Kafka Ingestion Peons Show org.apache.kafka.common.errors.DisconnectException: null

  • Druid Version: 0.22.1
  • Kafka Ingestion (idempotent producer)

We recently started seeing log messages for Kafka Ingestion Tasks from Peons showing things like:

2022-05-25T11:15:18,977 INFO [task-runner-0-priority-0] org.apache.kafka.clients.FetchSessionHandler - [Consumer clientId=consumer-kafka-supervisor-mjocmnma-1, groupId=kafka-supervisor-mjocmnma] Error sending fetch request (sessionId=328171797, epoch=1) to node 3:
org.apache.kafka.common.errors.DisconnectException: null
2022-05-23T21:25:01,257 INFO [task-runner-0-priority-0] org.apache.kafka.clients.FetchSessionHandler - [Consumer clientId=consumer-kafka-supervisor-dgnidfij-1, groupId=kafka-supervisor-dgnidfij] Error sending fetch request (sessionId=908182165, epoch=3) to node 3:
org.apache.kafka.common.errors.DisconnectException: null

This appears to happen intermittently and we have producers/consumers on other applications that don’t seem to encounter the same issue. According to public posts in other forums (stackoverflow, etc.) this is an error that is recoverable usually (hence the INFO level logging) and usually means that the fetch request to Kafka timed out.
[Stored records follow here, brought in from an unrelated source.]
{"formula": "Pb3Se2Te", "sg": "P21/m", "case": "(010) surface, 6.6 Å film", "xc": "DFT (PBE)", "remark": "doubtful", "calculated smallest direct gap [eV]": 0.800}
{"formula": "indium monoarsenide", "case": "(110) slab, ~9 Å thick, outermost As replaced by Sb", "xc": "r2SCAN+D4", "calculated smallest direct gap [eV]": 0.973}
{"formula": "ordered Cd0.5Hg0.5Te (11-20) surface", "sg": "P3m1", "case": "film thickness 6.9 Å", "xc": "DFT (PBEsol)", "calculated smallest direct gap [eV]": 1.433}
{"formula": "caesium chloride (1 1 0) surface", "sg": "Pm-3m", "case": "film thickness 11.2 Å", "expt.": "bulk CsCl (Pm-3m): band gap = 8.0 eV", "xc": "DFT (PBE)", "calculated smallest direct gap [eV]": 4.535}
{"formula": "diamond cubic elemental silicon (1 1 1) surface", "sg": "Fd-3m", "case": "15.8 Å slab, dangling bonds saturated with H", "expt.": "bulk Si (Fd-3m): smallest direct gap = 3.3 eV (approximate direct optical transition threshold)", "xc": "hybrid DFT (HSE06)", "calculated smallest direct gap [eV]": 2.381}
{"formula": "InGaS3", "sg": "R32", "expt.": "InGaS3 (P61): band gap = 2.73 eV (imaging spectroscopic ellipsometry)", "xc": "HSE06@PBE", "calculated smallest direct gap [eV]": 1.175}
{"formula": "wurtzite aluminium antimonide", "expt.": "AlSb (F-43m): smallest direct gap = 2.21 eV (298 K)", "xc": "AM05", "calculated smallest direct gap [eV]": 1.085}
{"formula": "Hf3S5Se", "sg": "Cm", "case": "isolated sheet, 2-layer slab", "expt.": "bulk Hf3S5Se (alloy, P-3m1): band gap = 1.73 eV (300 K, optical absorption edge)", "xc": "HSE06@PBE", "calculated smallest direct gap [eV]": 1.913}
{"formula": "ordered Si0.5Ge0.5 (10-10) surface", "sg": "R-3m", "case": "6.9 Å slab, dangling bonds saturated with H", "xc": "DFT (PBE)", "calculated smallest direct gap [eV]": 1.460}
{"formula": "sodium yttrium tetrafluoride (11-20) surface", "sg": "R-3m", "case": "film thickness 3.8 Å", "xc": "WC", "calculated smallest direct gap [eV]": 6.682}
{"formula": "GeSiO4", "sg": "P21/c", "case": "(001) surface, 4.7 Å film", "xc": "HSE06@PBE", "calculated smallest direct gap [eV]": 3.154}
{"formula": "wurtzite gallium mononitride", "expt.": "band gap = 3.4 eV (2H)", "xc": "GLLB-SC", "calculated smallest direct gap [eV]": 2.899}
{"formula": "Zn2MgO3", "sg": "Imm2", "expt.": "Zn2MgO3 (alloy, P63mc): band gap = 3.99 eV (film, optical transmission)", "xc": "DFT (LDA)", "calculated smallest direct gap [eV]": 1.457}
{"formula": "cubic boron monoarsenide (1 1 0) surface", "case": "film thickness 15.3 Å", "expt.": "bulk BAs (F-43m): smallest direct gap = 4.12 eV (298 K, ellipsometry)", "xc": "hybrid DFT (HSE06)", "calculated smallest direct gap [eV]": 2.230}
{"formula": "molybdic oxide-II", "sg": "P21/m", "case": "isolated sheet, 2-layer slab", "expt.": "MoO3 (orthorhombic alpha-MoO3, Pnma): smallest direct gap = 3.2 eV (nanostructure, diffuse reflectance spectroscopy)", "xc": "GLLB-SC", "calculated smallest direct gap [eV]": 4.046}
{"formula": "ordered Mg0.6Zn0.4O (0 0 1) surface", "sg": "Immm", "case": "film thickness 15.1 Å", "xc": "DFT (r2SCAN)", "calculated smallest direct gap [eV]": 1.881}
{"formula": "ordered ZrS0.5Se1.5", "sg": "Cm", "case": "isolated sheet, 2-layer slab", "xc": "revTPSS", "calculated smallest direct gap [eV]": 0.627}
{"formula": "ordered Mg0.5Cd0.5S0.5Te0.5", "sg": "R3m", "xc": "hybrid DFT (HSE06)", "calculated smallest direct gap [eV]": 1.583}
{"formula": "ordered Cd0.75Zn0.25Se", "sg": "P3m1", "xc": "DFT (LDA)", "calculated smallest direct gap [eV]": 0.407}
{"formula": "SnTiHf4S12", "sg": "P-1", "case": "isolated sheet, 1-layer-thick film", "xc": "hybrid DFT (HSE06)", "calculated smallest direct gap [eV]": 1.422}
{"formula": "BaSeS3", "sg": "P21/m", "case": "(001) surface, 6.8 Å film", "xc": "DFT (PBEsol)", "calculated smallest direct gap [eV]": 1.289}
{"formula": "ordered GaTe0.5Se0.5", "sg": "Cm", "case": "isolated sheet, 2-layer slab", "expt.": "GaTe0.5Se0.5 (alloy, monoclinic, C2/m): band gap = 1.8 eV (nanostructure, photoluminescence)", "xc": "PBE+D3(BJ)", "calculated smallest direct gap [eV]": 1.413}
{"formula": "ordered Ge0.75Si0.25 (11-20) surface", "sg": "R3m", "case": "9.9 Å slab, dangling bonds saturated with H", "xc": "HSE06@PBE", "calculated smallest direct gap [eV]": 1.611}
{"formula": "SnGeS2", "sg": "Pmc21", "case": "sheet, 3 layers", "xc": "DFT (LDA)", "calculated smallest direct gap [eV]": 0.959}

One of the things users often do for these type of errors is to increase the consumer.request.timeout.ms to a higher value. Is this issue occurring potentially causing some of the intermittent failures we see? Is there a way to change the kafka consumer settings to have a higher request.timeout.ms? I could not find a way to change the peon kafka consumer config for that specific property.

Thanks,
Peter

Hi Peter,

I think consumerProperties within your Supervisor Spec might do the trick. Something like:

"consumerProperties": {
  "bootstrap.servers": "localhost:XXXX",
  "request.timeout.ms":XXXX
}

Best,

Mark

Thanks Mark,

That makes sense, let me give it a try

Peter

That worked, thanks!